## About this exercise:
Use the text about the song Forty Years On to answer these questions.
1. Who traditionally sings verse three at School Songs?
2. How often is the Churchill verse sung?
3. According to the words of the song, how many men's tramp makes the field ring?

## Excerpted text:
Forty Years On is a song about life at school and is meant to give pupils now an idea of what it will be like in forty years when they return to their old school, and to remind old boys about school life. It is the main school song of Harrow School, and is sung there at the end of any songs (this is an occasion when old boys of the school return to hear the schools songs being sung by current pupils, or an occasion within houses for singing the same songs at the end of each term), followed by Auld Lang Syne and the British National Anthem (God Save The Queen). Traditionally, verse three is sung by Old Harrovians in attendance at School Songs. The Churchill verse is only sung once a year at a special Churchill Songs. The penultimate Follow Up! in each chorus is sung unaccompanied by the School XII, which is made up of the best singers in the top year.
1 The Words:
2 The Starehe Boys' Centre and School Rendition
3 Parody
3.1 Other uses

[edit] The Words:
Forty years on, when afar and asunder
Parted are those who are singing today,
When you look back, and forgetfully wonder
What you were like in your work and your play,
Then, it may be, there will often come o’er you,
Glimpses of notes like the catch of a song –
Visions of boyhood shall float them before you,
Echoes of dreamland shall bear them along,
Follow up! Follow up! Follow up
Follow up! Follow up
Till the field ring again and again,
With the tramp of the twenty-two men.
Follow up! Follow up!
Routs and discomfitures, rushes and rallies,
Bases attempted, and rescued, and won,
Strife without anger and art without malice, –
How will it seem to you, forty years on?
Then, you will say, not a feverish minute
Strained the weak heart and the wavering knee,
Never the battle raged hottest, but in it.
Neither the last nor the faintest, were we!
Follow up! etc.
Oh the great days. in the distance enchanted,
Days of fresh air, in the rain and the sun,
How we rejoiced as we struggled and panted –
Hardly believable, forty years on!
How we discoursed of them, one with another,
Auguring triumph, or balancing fate,
Loved the ally with the heart of a brother,
Hated the foe with a playing at hate!

## Data extract:
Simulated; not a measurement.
{"step": "Ti(CH3CH(CH3)O)4(NH)* → Ti(CH3CH(CH3)OH)(CH3CH(CH3)O)3N*", "face": "TiN(100)", "about": "Part of a network of reactions for the thermal atomic layer deposition of TiN on itself. The slab was cut from the crystal at rev-vdW-DF2's lattice (a = 4.230 Å), and is 6.4 Å thick, with its lowest 50% of atoms held and N and Ti outermost. In rev-vdW-DF2 it had the lowest surface energy of 6 endings with the film's own formula, of 6 low-index faces that aren't polar, each in its smallest cell. In rev-vdW-DF2's tests of this slab with Cl, CO and an adatom, a finer k-mesh than the energies' moved an energy of adsorption by up to 0.03 eV (1.4%), a wider cell (where the site was the same) by 0.010 eV (0.5%), and more held layers by 0.12 eV (6.2%), where the percentages are of those energies' mean size. Its low work function can bring the program's warning of density in the vacuum, but 7.5 Å more vacuum moved the energies of NH₃, NH₂ and Br by under 0.001 eV (0.1% of their binding). Vibrations are taken on a rigid slab, so by the reduced mass the stretch of a bond to one of its N, other than H's, can be a quarter or more too low.", "method": "Plane-wave PAW DFT in our DFT code. rev-vdW-DF2 made the structures and vibrations, from starts that learned potentials proposed, and r²SCAN+rVV10, optB88-vdW and RPBE are single points on those structures. optB88-vdW is close kin to rev-vdW-DF2, so their agreement shows little, and RPBE has no dispersion, so it binds large fragments too weakly. A star marks what is adsorbed. Each fragment is alone in its cell on a clean face, where a film that grows is crowded and rough. Energies are electronic, with no zero-point energy unless they say so. The slab is Ti60N60, with its lowest 60 atoms held, in a cell of 1.34 nm² by 27.5 Å, with a dipole correction. Its k-mesh is 2×2 shifted for structures and 2×2 shifted for energies, which are extrapolated from a Gaussian smearing of 0.2 eV. Each energy had a search for lower electronic states. rev-vdW-DF2's also tested for a magnet, and the other methods have spin only where it found one. Reactants and products are each at their lowest found, and apart, from runs that aren't among those timed here. Atoms count as bonded within 1.22 times the sum of their covalent radii plus 0.1 Å, and hollows of different stacking aren't told apart.", "search": "The learned potential PET-MAD began 18 scans and 40 guesses with the bonds half made, and refined the lowest, which it also tried at 24 other places. Another learned potential climbed from 32 copies of the lowest tops. DFT tried 3 of the lowest paths, and a lower one may exist. Moves between sites and conformers are taken to be faster than the step. One calculator jumped between all these structures, which is the likely cause of any warning on its trajectory's energy.", "known_errors": ["Against 15 barriers of small molecules on Ru, Rh, Ir and NiAl, derived from measurements (three are those of functionals that match molecular beams, one of them RPBE), the mean absolute error was 0.41 eV (46% of the mean size) in rev-vdW-DF2, 0.50 (55%) in r²SCAN+rVV10, 0.35 (39%) in optB88-vdW and 0.16 (18%) in RPBE. On average rev-vdW-DF2 put the 7 from the gas 0.56 eV (77%) too low, the 5 splittings on the surface 0.29 eV (31%) too low and the 3 recombinations 0.28 eV (22%) too high. In rev-vdW-DF2, 29 differences between them of over 0.2 eV (0.87 on average) were 58% off, and 86% had the right sign. So rev-vdW-DF2 missed our pass mark (0.2 eV and 25%, with differences under 50% off and 85% right in sign). RPBE met it. Trends between faces are barely tested. No measured case had a halogen, a precursor or a large ligand, or was on Mo or a silicide.", "In all 26 whole reactions that were checked against tabulated enthalpies (of metal halides, carbonyls and RuO₄), all four methods put the way from the gaseous precursor to the film too far uphill, by a mean 1.6 to 1.9 eV a molecule (47% to 57% of the mean size). Their spread doesn't show this error, and how it's shared among the steps is unknown.", "A random 162 steps were searched again on PET-MAD alone, about three times as hard and from another seed. In rev-vdW-DF2 its top was over 0.1 eV lower (about 14% of a typical barrier) in 24, and that much higher in 11. Only 10 of the lower ones were converged saddles that lead to the products, and those were at most 0.5 eV lower.", "As a test of the program alone, VASP made r²SCAN+rVV10 single points on the same structures for 83 steps of smaller fragments without spin. Its barriers differed from our DFT code's by a mean 0.003 eV (0.5% of their mean size), and by at most 0.01."], "outcome": "The top is a saddle that was converged on DFT's forces, with a negative curvature along its mode. DFT relaxations from its two sides gave the structures before and after it.", "top_above_the_reactants_eV": {"rev-vdW-DF2": 1.38, "r²SCAN+rVV10": 1.47, "optB88-vdW": 1.42, "RPBE": 1.29, "range": "0.18 eV, 13% of their mean size (0.09 eV without RPBE)"}, "reaction_energy_eV": {"rev-vdW-DF2": 1.15, "r²SCAN+rVV10": 1.24, "optB88-vdW": 1.17, "RPBE": 1.02, "range": "0.22 eV, 19% of their mean size (0.09 eV without RPBE)", "signs": "agree"}, "rates": {"about": "By transition-state theory, at kT/h over the highest in free energy of the top and the two sides, with no tunnelling, diffusion or count of equivalent paths. Where two fragments meet, a constant is per site, and is to be multiplied by both coverages. The adsorbate's atoms vibrate harmonically on a rigid slab, with imaginary modes and those under 50 cm⁻¹ raised to that, which understates the entropy of what is loosely bound.", "°C": [200, 300, 400], "forward": {"rev-vdW-DF2_zero_point_change_to_the_top_eV": -0.06, "rev-vdW-DF2_prefactor_over_the_top_at_300_°C_per_s": "4.0e+12", "log10_rate_constant_per_s": {"rev-vdW-DF2": [-1.4, 1.0, 2.7], "r²SCAN+rVV10": [-2.4, 0.2, 2.0], "optB88-vdW": [-1.9, 0.6, 2.4], "RPBE": [-0.5, 1.8, 3.4], "range": [1.9, 1.6, 1.4], "range_without_RPBE": [1.0, 0.8, 0.7]}}, "backward": {"rev-vdW-DF2_zero_point_change_to_the_top_eV": -0.13, "rev-vdW-DF2_prefactor_over_the_top_at_300_°C_per_s": "7.6e+12", "log10_rate_constant_per_s": {"rev-vdW-DF2": [11.8, 12.1, 12.2], "r²SCAN+rVV10": [11.8, 12.1, 12.2], "optB88-vdW": [11.6, 11.9, 12.1], "RPBE": [11.3, 11.6, 11.9], "range": [0.5, 0.5, 0.3], "range_without_RPBE": [0.2, 0.2, 0.1]}}}, "in_rev-vdW-DF2": {"apart": {"Ti(CH3CH(CH3)O)4(NH)*": "Ti to 1 N and 4 Ti; O to 1 Ti (×3); N to 1 Ti", "Ti(CH3CH(CH3)OH)(CH3CH(CH3)O)3N*": "Ti to 1 N and 3 Ti; O to 1 Ti (×3); N to 1 Ti"}, "along_the_path": {"before": {"eV_against_the_top_on_the_structures_mesh": -1.38, "parting_N46–H47_Å": 1.02, "forming_O23–H47_Å": 3.49, "bonded": "Ti to 1 N and 4 Ti; O to 1 Ti (×3); N to 1 Ti"}, "top": {"eV_against_the_top_on_the_structures_mesh": 0.0, "parting_N46–H47_Å": 1.46, "forming_O23–H47_Å": 1.14, "bonded": "Ti to 1 N and 4 Ti; O to 1 Ti (×3); N to 1 Ti"}, "after": {"eV_against_the_top_on_the_structures_mesh": -0.02, "parting_N46–H47_Å": 1.74, "forming_O23–H47_Å": 1.03, "bonded": "Ti to 1 N and 4 Ti; O to 1 Ti (×3); N to 1 Ti"}}, "at_the_top": {"bonds_to_the_slab_Å": {"Ti1–N(s)": [2.23], "Ti1–Ti(s)": [2.94, 3.02, 3.2, 3.38], "O12–Ti(s)": [2.12], "O23–Ti(s)": [2.19], "O34–Ti(s)": [2.03], "N46–Ti(s)": [1.85]}, "own_bonds_Å": {"C2–C6": 1.52, "C6–C8": 1.53, "Ti1–O12": 1.94, "C6–O12": 1.44, "C13–C17": 1.52, "C17–C19": 1.52, "Ti1–O23": 2.4, "C17–O23": 1.45, "C24–C28": 1.53, "C28–C30": 1.53, "Ti1–O34": 2.11, "C28–O34": 1.43, "C35–C39": 1.53, "C39–C41": 1.53, "Ti1–O45": 1.86, "C39–O45": 1.41, "Ti1–N46": 1.86, "Ti1–H47": 2.1}, "bader_charge_e": -1.24, "bader_charges_e": {"Ti1": 2.05, "C2": 0.01, "C6": 0.52, "C8": 0.01, "O12": -1.15, "C13": 0.01, "C17": 0.48, "C19": 0.01, "O23": -1.15, "C24": 0.02, "C28": 0.52, "C30": -0.01, "O34": -1.16, "C35": 0.03, "C39": 0.56, "C41": 0.02, "O45": -1.11, "N46": -1.29}, "work_function_eV": {"clean": 3.18, "with_it": 2.93}, "d_band_centre_of_the_bonded_atoms_when_clean_eV": 0.79, "largest_move_of_a_slab_atom_Å": 0.42, "wavenumbers_cm-1": "626i 44 50 59 65 65 70 75 85 97 99 109 124 134 139 146 156 164 168 181 191 197 222 232 236 247 251 257 268 287 299 309 312 323 351 351 368 391 402 412 425 426 430 456 466 518 543 569 584 661 706 808 815 823 831 883 887 894 896 899 904 907 910 920 922 928 977 1088 1091 1095 1103 1106 1111 1113 1123 1140 1143 1148 1150 1194 1303 1310 1313 1316 1316 1321 1323 1326 1328 1335 1336 1337 1338 1343 1346 1359 1413 1417 1419 1423 1427 1430 1431 1432 1437 1437 1440 1444 1451 1462 1465 1472 1641 2816 2866 2873 2904 2911 2916 2926 2928 2935 2937 2940 2942 2970 2971 2975 2982 2988 2990 2997 3004 3004 3014 3018 3021 3021 3023 3026 3027", "structure_Å": "Ti1 0.00 0.00 2.30; C2 -2.67 -2.96 3.30; H3 -2.80 -3.69 4.12; H4 -3.08 -3.41 2.38; H5 -3.25 -2.06 3.55; C6 -1.20 -2.62 3.13; H7 -0.84 -2.15 4.06; C8 -0.34 -3.86 2.88; H9 -0.81 -4.53 2.13; H10 0.68 -3.58 2.58; H11 -0.27 -4.46 3.80; O12 -1.02 -1.64 2.10; C13 3.26 2.98 3.31; H14 3.53 3.58 4.20; H15 3.76 2.01 3.38; H16 3.65 3.52 2.42; C17 1.75 2.82 3.21; H18 1.38 2.32 4.13; C19 1.01 4.14 3.05; H20 1.03 4.70 4.00; H21 1.50 4.77 2.29; H22 -0.03 3.96 2.77; O23 1.41 1.93 2.12; C24 -2.83 3.01 3.34; H25 -1.89 3.51 3.61; H26 -3.54 3.16 4.16; H27 -3.25 3.48 2.44; C28 -2.60 1.52 3.10; H29 -2.15 1.09 4.01; C30 -3.92 0.78 2.84; H31 -3.73 -0.23 2.46; H32 -4.55 1.35 2.13; H33 -4.50 0.70 3.77; O34 -1.64 1.30 2.06; C35 -0.03 0.90 6.43; H36 -1.12 1.01 6.43; H37 0.30 0.63 7.45; H38 0.42 1.87 6.17; C39 0.40 -0.17 5.42; H40 -0.06 -1.13 5.74; C41 1.92 -0.37 5.40; H42 2.27 -0.75 6.38; H43 2.21 -1.07 4.61; H44 2.43 0.59 5.21; O45 -0.10 0.16 4.15; N46 1.77 -0.54 2.08; H47 1.90 0.90 2.21; Ti(s) 1.20 2.12 -0.05; Ti(s) 1.95 -0.85 0.27; Ti(s) -1.78 1.38 0.03; Ti(s) -1.03 -1.63 -0.02; N(s) 0.06 0.24 0.08"}}, "run_times": ["a search for a fragment's poses with the learned potential PET-MAD (167 atoms): 3,079 s on 16 vCPUs (Intel Xeon).", "a search for a step's saddles with the learned potential PET-MAD (167 atoms): 1,935 s on 16 vCPUs (AMD EPYC).", "rev-vdW-DF2 search for a saddle and its ends in our DFT code, with the learned potential PET-MAD choosing the steps (167 atoms): 1,403 s on 16 vCPUs (AMD EPYC).", "rev-vdW-DF2 relaxation of a slab in our DFT code (120 atoms): 53 s on 16 vCPUs (AMD EPYC).", "rev-vdW-DF2 single point on a slab in our DFT code, with a search for lower electronic states, 3 runs (120 to 167 atoms): 42 to 1,326 s each on 16 vCPUs (AMD EPYC, Intel Xeon).", "r²SCAN+rVV10 single point on a slab in our DFT code, with a search for lower electronic states, 2 runs (120 to 167 atoms): 241 to 413 s each on 16 vCPUs (AMD EPYC, Intel Xeon).", "optB88-vdW single point on a slab in our DFT code, with a search for lower electronic states, 2 runs (120 to 167 atoms): 58 to 142 s each on 16 vCPUs (AMD EPYC, Intel Xeon).", "RPBE single point on a slab in our DFT code, with a search for lower electronic states, 2 runs (120 to 167 atoms): 42 to 65 s each on 16 vCPUs (AMD EPYC, Intel Xeon).", "searches for saddles and their ends with a learned potential, and not DFT (167 atoms): 29 s on one shared H100.", "rev-vdW-DF2 force constants of an adsorbate by finite differences in our DFT code, 8 runs (167 atoms): 894 to 3,276 s each on 16 vCPUs (AMD EPYC, Intel Xeon)."]}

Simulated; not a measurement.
{"formula": "Y6NiSb2", "space_group": "P-62m", "property": "plasma frequency and Fermi velocity", "method": {"name": "r²SCAN+rVV10", "program": "The DFT code and BoltzTraP2 26.3.1", "known_error": "In our tests on 28 metals, its plasma frequencies missed the measured ones by 13% in the median and were mostly too high, most of all in the magnets Fe and FeSn, at 1.7 and 2.6 times the measured."}, "notes": ["BoltzTraP2 interpolated the bands from 90 irreducible k-points. The sums over the Fermi surface are at 300 K, without spin–orbit coupling. The plasma frequency is Drude's, unscreened. All electrons are taken to have one mean free path λ, which isn't calculated. Correlations that make electrons heavier are left out.", "These are the figures of the magnetic order that is given, and can change much with that order.", "The remaining notes are on the crystal's structure and ground state.", "r²SCAN+rVV10 can give a metal moments that are too large, or that the real one lacks, and can choose the wrong order."], "structure": {"cell": {"a": 8.273, "c": 4.066}, "sites": [["Y", "3f", 0.4058, 0, 0], ["Y", "3g", 0.7622, 0, 0.5], ["Ni", "1a", 0, 0, 0], ["Sb", "2d", "1/3", "2/3", 0.5]], "relaxed_in": "r²SCAN+rVV10", "starting_structure": "a calculated one from the Alexandria database"}, "values": {"plasma_frequency_eV": 2.22, "rms_fermi_velocity_1e5_m_per_s": 3.0, "resistivity_times_mean_free_path_1e-16_ohm_m2": 32.0, "lowest_plasma_frequency_eV": 1.38, "highest_plasma_frequency_eV": 3.32, "resistivity_times_mean_free_path_along_best_axis_1e-16_ohm_m2": 15.0, "resistivity_times_mean_free_path_along_worst_axis_1e-16_ohm_m2": 73.7, "spin_polarisation_of_current_percent": 61}, "ground_state": {"method": "r²SCAN+rVV10", "program": "dft", "energy_above_hull_meV_per_atom": 9, "magnetic_order": "ferromagnetic"}, "notes_on_the_results": {"notes": ["The plasma frequency is 1.38 eV in the ab plane and 3.32 along c, with a root mean square of 2.22.", "The resistivity times λ is 73.7 × 10⁻¹⁶ Ω m² in the ab plane and 15.0 along c, with a harmonic mean of 32.0.", "The mean plasma frequency is 2.00 eV for the majority spin and 0.98 eV for the minority spin, which add in squares. In these sums the two spins have 0.36 and 0.20 states per eV and atom, with root-mean-square velocities of 3.37 and 2.20 × 10⁵ m/s. With one relaxation time, the current's spin polarisation is 61%, in favour of the majority spin."]}, "run_times": {"this_property": ["r²SCAN+rVV10 single point with band energies, 3 runs (9 atoms, 432 k-points, spin-polarised): from 31 s (bands at 90 k-points) to 50 s (bands at 320 k-points) on 16 vCPUs (AMD EPYC), summing to 1.9 min.", "BoltzTraP2, band interpolation and Boltzmann transport, 2 runs (9 atoms): 3 s (13 bands, 90 irreducible k-points) and 4 s (14 bands, 49 irreducible k-points) on 4 vCPUs (AMD EPYC).", "Together these used 31 vCPU-minutes."]}}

## Your response:
1. Old Harrovians in attendance
2. Only once a year, at a special Churchill Songs
3. Twenty-two